WORK REQUEST A ▸
According to the spice/herb/vegetable beer text below, in which styles is some malt aroma especially preferable?
WORK REQUEST B ▸
List the three things belonging to the underlying beer that, in the spice/herb/vegetable beer text, "may not be as noticeable when SHV are present".

DOCUMENT SEGMENT ▸

↓

21. Spice/Herb/Vegetable Beer
21A. Spice, Herb, or Vegetable Beer
Aroma: The character of the particular spices, herbs and/or vegetables (SHV) should be noticeable in the aroma; however, note that some SHV (e.g., ginger, cinnamon) have stronger aromas and are more distinctive than others (e.g., some vegetables) -allow for a range of SHV character and intensity from subtle to aggressive. The individual character of the SHV(s) may not always be identifiable when used in combination. The SHV character should be pleasant and supportive, not artificial and overpowering. As with all specialty beers, a proper SHV beer should be a harmonious balance of the featured SHV(s) with the underlying beer style. Aroma hops, yeast by-products and malt components of the underlying beer may not be as noticeable when SHV are present. These components (especially hops) may also be intentionally subdued to allow the SHV character to come through in the final presentation. If the base beer is an ale then a non-specific fruitiness and/or other fermentation by-products such as diacetyl may be present as appropriate for warmer fermentations. If the base beer is a lager, then overall less fermentation byproducts would be appropriate. Some malt aroma is preferable, especially in dark styles. Hop aroma may be absent or balanced with SHV, depending on the style. The SHV(s) should add an extra complexity to the beer, but not be so prominent as to unbalance the resulting presentation.

↑

GIVEN DATA ▸
↓

Calculated properties

* GaAs, (H_i–V_Ga) defect complex, charge 0, spin 1, about Cs symmetry, nucleus: As with 4 Ga at 2.45 to 2.47 Å, 4.04 Å from the atom with the most spin, mean of 2 alike: r2SCAN on HSE06 geometries (remark: the ground state is unsure) quadrupole coupling eQVzz/h of ⁷⁵As 9.60 MHz, net spin on the atom (in its Voronoi cell) 0.043 electrons
* GaN, (V_N–As_N) defect complex, charge 0, spin 1/2, about Cs symmetry, nucleus: As with 4 Ga at 2.27 to 2.31 Å, part of the defect, 3.56 Å from the atom with the most spin: HSE06 quadrupole coupling eQVzz/h of ⁷⁵As 47.4 MHz, field-gradient asymmetry η 0.34, net spin on the atom (in its Voronoi cell) -0.004 electrons, net s spin on the atom (in its PAW sphere) -0.001 electrons, net p spin on the atom (in its PAW sphere) -0.003 electrons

↑

EXERCISE RESULT A ▸
Dark styles.

EXERCISE RESULT B ▸
Aroma hops, yeast by-products and malt components.